101st Airborne Division Campaigns during World War II
Established in 1942, the 101st Airborne Division parachuted into Normandy, France, near Utah Beach on D-Day (June 6, 1944). There, the "Screaming Eagles" division engaged in fierce fighting with German forces.
In September 1944, the unit was dropped into the Netherlands, where it captured the city of Eindhoven. The 101st was deployed to Belgium during the Battle of the Bulge in December 1944 and was subsequently surrounded in Bastogne by German troops. The unit refused to surrender and held out until the 4th Armored Division arrived to provide it with badly needed support. In January 1945, the 101st moved into Alsace; in April, its troops advanced into the Rhineland. By war's end, the division had reached the Bavarian Alps.
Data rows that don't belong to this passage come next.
Relaxed structures: SrHfCu2Sb4

In SrHfCu2Sb4 at 2 GPa, every Cu atom was replaced by Ni, Zn or Ag. Each began in the structure of SrHfCu2Sb4, and the atoms and the lattice relaxed at 2 GPa within its symmetry.

SrHfNi2Sb4 (P4mm), at 2 GPa, relaxed in PBE (VASP):
{"group": "P4mm", "cell": {"a": 4.339, "c": 9.505}, "sites": [["Hf", "1b", 0.5, 0.5, 0.7234], ["Ni", "2c", 0, 0.5, 0.5257], ["Sb", "1a", 0, 0, 0.6617], ["Sb", "1b", 0.5, 0.5, 0.3828], ["Sb", "2c", 0, 0.5, 0.9654], ["Sr", "1a", 0, 0, 0.2499]]}

SrHfZn2Sb4 (P4mm), at 2 GPa, relaxed in PBE (VASP):
{"group": "P4mm", "cell": {"a": 4.34, "c": 10.409}, "sites": [["Hf", "1b", 0.5, 0.5, 0.7721], ["Sb", "1a", 0, 0, 0.6857], ["Sb", "1b", 0.5, 0.5, 0.3469], ["Sb", "2c", 0, 0.5, 0.972], ["Sr", "1a", 0, 0, 0.2249], ["Zn", "2c", 0, 0.5, 0.5132]]}

SrHfAg2Sb4 (P4mm), at 2 GPa, relaxed in PBE (VASP):
{"group": "P4mm", "cell": {"a": 4.296, "c": 10.616}, "sites": [["Ag", "2c", 0, 0.5, 0.5133], ["Hf", "1b", 0.5, 0.5, 0.7634], ["Sb", "1a", 0, 0, 0.6941], ["Sb", "1b", 0.5, 0.5, 0.3388], ["Sb", "2c", 0, 0.5, 0.9727], ["Sr", "1a", 0, 0, 0.2317]]}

The 101st Airborne Division and the Liberation of Kaufering
During the 101st's drive into southern Germany, the unit uncovered Kaufering IV, one of 11 camps in the Kaufering complex in the Landsberg region. The Kaufering complex was under the administration of the Dachau concentration camp. At its height, the camp held more than 3,600 prisoners, but in the days before US troops arrived, the SS had evacuated many of the prisoners on a death march south in the direction of Dachau. Hundreds of inmates were too ill or weak to make the trek, so the SS guards set fire to the barracks to prevent their liberation by US troops. When the 12th Armored Division and 101st Airborne Division arrived at Kaufering IV on April 27 and 28, respectively, the soldiers discovered some 500 dead inmates. In the days that followed, the US Army units ordered the local townspeople to bury the dead.
Recognition as a Liberating Unit
The 101st Airborne Division was recognized as a liberating unit by the US Army's Center of Military History and the United States Holocaust Memorial Museum in 1998.
101st Airborne Casualty Figures
Casualty figures for the 101st Airborne Division, European theater of operations:
- Total battle casualties: 9,328
- Total deaths in battle: 2,155
101st Airborne Division Nickname
The nickname of the 101st Airborne Division, "Screaming Eagles," originates from the division's insignia, a bald eagle on a black shield. "Old Abe" was the eagle mascot of a Wisconsin regiment during the Civil War. The 101st was formed as a reserve unit in Wisconsin shortly after World War I and included "Old Abe" as part of the division's insignia.
Critical Thinking Questions
- What challenges did Allied forces face when they encountered the camps and sites of other atrocities?
- What challenges faced survivors of the Holocaust upon liberation?